This month has been one of writing (lots of it), of family time, of contentment, of the rising thrill that Jason has weeks left of his MBA... of sleepiness at 8 pm, of cozy gloomy days, of running in tights again, of post offices and chilly mornings...
I walked on the beach a few weeks ago, holding the hand of my almost 4 year old, and felt the familiar ache; this time, it wasn't to live there... it was the ache of life passing too swiftly; the inner recognition that beautiful things die and change and are always in motion.
This boy, with his sweet raspy voice and his tousled hair. He and his baby brother are the most beautiful things in my life. They are good children. I can't take any credit for it - they came out that way. Happy to be my companions all day, every day, up for anything.
His annoyingly inquisitive eyes and his sharp little ears that don't. Miss. A. Word. He told me I was his "best friend Mommy" recently, and I teared up.
He loved his Halloween; Edisto was really fun for a change, though I felt kind of sad to miss being in our sleepy neighborhood for Trick-or-Treat.
My party animal.
Jason and I joke that Henry is headed for keggers and pong and insane sports-related concussions. There's already something so reckless and wild and hilarious about his attitude towards life. He has landed himself in the doctor's a few times already with his antics and he is barely walking. My doctor chuckles after examining Henry's bumps and bruises at his last well-check, and informs me that there are just some kids who have all the broken bones... "they have something inside them that says Just Go!"... imagine my relief?
I also took Will for his first dentist appointment and I couldn't handle the cuteness.
Notice his crossed feet? He owned it. He was all chatty and comfortable with the hygienist the WHOLE time. He even piped up to the grumpy dentist when he walked in, "I'm SO eh-scited for Halloween."
One last thing I have to write down, and then I have to run - having dinner guests, and my sister for the weekend... but the other night, he told me he was scared of having a bad dream. (There have been lots of ghoulie, scary things in the air lately, you know).
Me: "You don't have to be scared of anything Will, cause you have a guardian angel. Everyone has a guardian angel."
Will: "But where is he?!"
Me: "He's right here with you, always. Jesus asked him to protect you. We all have an angel. Mine's name is Tom Vilden." *
Will: "Well what's my angel's name?"
Me: "You should ask him."
Will: "Well what is it?!"
Me: "Its whatever you think it should be."

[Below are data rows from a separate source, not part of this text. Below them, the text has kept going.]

Calculated properties

[r²SCAN] HoGaO3 in Pnma: r2SCAN-BTE κl ∥ a at 300 K = 6.68 W/m-K, b-axis lattice thermal conductivity at 300 K from the Boltzmann transport equation with r2SCAN = 7.04 W/m-K, κph ∥ c (300 K, BTE, r2SCAN) = 7.22 W/m-K, phonon mean free path at which the normalized cumulative κL reaches 0.5 (BTE with r2SCAN, T = 300 K) = 52.9 nm, isotope-pure κph at T = 300 K, averaged over directions (BTE, r2SCAN) = 7.01 W/m-K, fractional four-phonon contribution to the inverse lifetime of heat-carrying phonons at 300 K from Boltzmann transport theory at the r2SCAN level = 7.1 %
[HSE06] ordoñezite (zinc antimonate): calculated minimum direct band gap = 2.77 eV, calculated band-gap energy (incl. SOC) = 2.77 eV; vs measured: band gap 3.31 eV (single crystal, 295 K, UV-vis absorption edge), band gap 3.38 eV (tri-rutile, single crystal, optical absorption)
[r²SCAN+rVV10] SrPdIn6 in P4/mmm, (001) surface: work function = 3.38 eV
[r²SCAN+U] Nb2CoMg2O8 in C2/c: density ρ = 4.86 g/cm3, energy relative to competing phases = 15 meV/atom
[r²SCAN] SrHg2In2 in I4/mmm: cell volume per atom = 27.3 A^3/atom
[r²SCAN] Ir2YO6 in P-31m: bulk modulus B0 = 165 GPa
[r²SCAN] (010) Re2Sc5C7 surface in Cmmm: surface energy γ = 2.17 J/m2
[r²SCAN] Ni6SiAs in P4/mmm: calculated band gap = 0.00 eV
- BaSbO3 [R-3]: DFT-HSE06 ΔHf -2.01 eV atom⁻¹
- HfIrGe [P31m], no spin: DFT-r2SCAN ΔHf -0.89 eV atom⁻¹
- Na5LuW4O16 [C2/m]: DFT-r2SCAN volumetric mass density 5.64 g cm⁻³, E_hull (compound itself excluded from the hull) 43 meV atom⁻¹, cohesion energy 5.82 eV atom⁻¹
- La3PbH [Pm-3m]: DFT-PBEsol net magnetization 0.00 μB/atom
- Li3NiNCl [Imm2]: phonons alone in PBEsol, at 300 K electron mean free path at room temperature 62.3 nm
- BaB2O4 [Pbcn]: DFT-r2SCAN net magnetization 0.00 μB/atom
- PdIBr [Pmn2_1]: HSE06+D3 theoretical energy band gap 1.72 eV
- TiWO2(PO4)2 [P4/n]: G0W0 from r2SCAN, before the exciton theoretical QP gap Eg (G₀W₀, no e–h interaction) 4.81 eV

| Crystal | Space group | Case | Functional | Remark | O 1s binding energy shift with respect to the corresponding site in the pristine bulk [eV] | O 1s binding energy minus its site-averaged value in the defect-free lattice [eV] | O 1s initial-state CLS vs. the equivalent site in defect-free bulk [eV] | Screening contribution to the O 1s binding-energy shift with respect to the corresponding site in the pristine crystal [eV] |
|---|---|---|---|---|---|---|---|---|
| InGaZnO4 | No. 10 | platinum substituting for gallium (PtGa), Ga and Zn ordered in rows, charge -1, atom: O with 2 Zn at 1.89 Å and 1 Ga at 1.90 Å, 2.7 Å from the defect | r²SCAN ΔSCF | such values missed their lab check | -1.45 | -1.37 | -1.34 | -0.11 |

Will pauses. Then: "Well, I think my angel's name is Mommy."
*Tom Vilden - is a long story going back to when I was 5. My charismatic mother taught us that we should pray and ask our angels to tell us their names, and we would receive the name in prayer. A few days later I informed her my angel's name was Tom Vilden - because angels want to have last names, too. The name has stuck though, and good ole Tom Vilden always comes through for me.